The compact free-standing device, available in minimalist black and white, is designed to blend into its surroundings. It will join its brother product, air humidifier Oskar, on the shelves from October.
Oreo Black, Jelly Pink, Blueberry Purple, Applemint Green and Hawaiian Blue may sound like an assortment of lip gloss flavors but are in fact South Korean LG Electronics Inc's new shades for its W30 Color Pop 37 millimeter slim monitors.
Meanwhile Japanese competitor JVC presented its seven millimeter LCD TVs, that unlike clunkier predecessors can be assembled as part of wall units.
French electronics company Thomson aims to simplify control over ever-increasing gadgets by producing a universal remote that steers up to 10 different appliances.
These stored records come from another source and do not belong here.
Simulation summary

Calculations on a two-dimensional crystal of monoclinic PbSnS₂ (space group P2₁/m, No. 11) (2-layer-thick film) with rev-vdW-DF2 yield an ionisation energy of 4.05 eV.
Calculations on orthorhombic Li₂CdSiO₄ (space group Pmm2, No. 25) with MACE-MPA-0 (machine-learned potential) yield an average volume per atom of 9.6 Å^3/atom. In experiments on Li2CdSiO4 (Pnma), the volume is 11.11 Å³/atom (diffraction).
Calculations on AlGa2P3 (space group Cmc21) with PBE yield a calculated minimum direct band gap of 1.621 eV.
With MACE-MPA-0 (machine-learned potential), we obtain for rhombohedral Hf₂Zr₃CN₄ (space group R-3m, No. 166) a bulk modulus B of 260 GPa.
Calculations on hexagonal TaNbW₂Se₈ (space group P-6m2, No. 187) with LDA yield a density of states N(E) averaged over approximately EF ± 0.4 eV of 0.375 states/eV per atom.
With MACE-MPA-0 (machine-learned potential), we obtain for monoclinic BaSr₃Hg₂Bi₄ (space group Cm, No. 8) a bulk modulus B of 28 GPa.
With PBEsol, we obtain for a (1 0 0)-oriented surface of monoclinic HfZrO₄ (HZO) (space group P2₁, No. 4) (10.1 Å thick) a conduction band minimum below the vacuum level of 3.69 eV.
Calculations on monoclinic Al₂AsN(0 1 0) surface (space group Cm, No. 8) (7.1 Å thick) with r2SCAN yield an ionisation energy of 4.59 eV.
Calculations on tetragonal TiVO₄ (space group P-42₁m, No. 113) with PW91 yield a magnetization M of 0.17 μB/atom.
Calculations on a (110)-oriented film of AlAs (aluminum arsenide) (~14 Å thick, outermost As replaced by P) with LDA yield an ionisation energy of 5.54 eV.
Calculations on orthorhombic GeSiO₄(1 1 0) surface (space group C222₁, No. 20) (10.1 Å thick) with PBE yield a conduction band minimum below the vacuum level of 4.52 eV.
With PBEsol, we obtain for orthorhombic FeCoPt₂ (space group Cmmm, No. 65) a cell parameter a of 5.354 Å, a lattice parameter b of 29.49 Å and a unit-cell parameter c of 2.678 Å.
Calculations on alpha-cristobalite germania with PBE (remark: doubtful: it includes the strain energy of another functional's geometry) yield a formation energy of -1.55 eV atom⁻¹. In experiments on GeO2 (phase not stated), the formation enthalpy is -539.2 kJ/mol.
Calculations on the neutral P vacancy (V_P) (site 2 of 2) in rhombohedral Al₅P₂As₃ (space group R3m, No. 160) (40-atom simulation cell, with respect to the elemental phases) with SevenNet-l3i5 (machine-learned potential) yield a defect formation energy of 3.90 eV.
Calculations on monoclinic Zr₆CN₅(1 0 0) surface (space group C2/m, No. 12) (4.8 Å thick) with MACE-MPA-0 (machine-learned potential) yield a surface energy of 2.51 J/m^2.
With PET-OMat-S (machine-learned potential), we obtain for orthorhombic TiWSi₄(1 1 0) surface (space group F222, No. 22) (6.1 Å thick) a surface energy of 2.36 J/m^2.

An interactive color LCD display allows five different users to personalize their settings.
As many companies highlight the interconnectivity of their devices, Bavarian company Hama showcased its prototype of an HDMI transmitter that sends a signal through cables in the wall to other household appliances.
The prototype that simplifies the connection of Internet devices, such as laptops and mobiles, to the TV screen, is in its final stages of development and is likely to be launched at the CeBIT telecommunications trade fair in 2010.
Not only does it eliminate the need for a long cable but it means the HDMI signal can be transmitted over greater distances than ever before, said Karl Schaber, Hama's product advisor at IFA -- the world's oldest consumer electronics trade fair.
Hama also presented its weatherproof Solio Solar Charger, a durable solar-celled device that stores power from the sun and socket. A carabineer clips the device onto rucksacks for charging mobile phones on the move. It's priced at 79 euros.
The IFA consumer electronics fair opens its doors to the public on Friday and runs until September 9.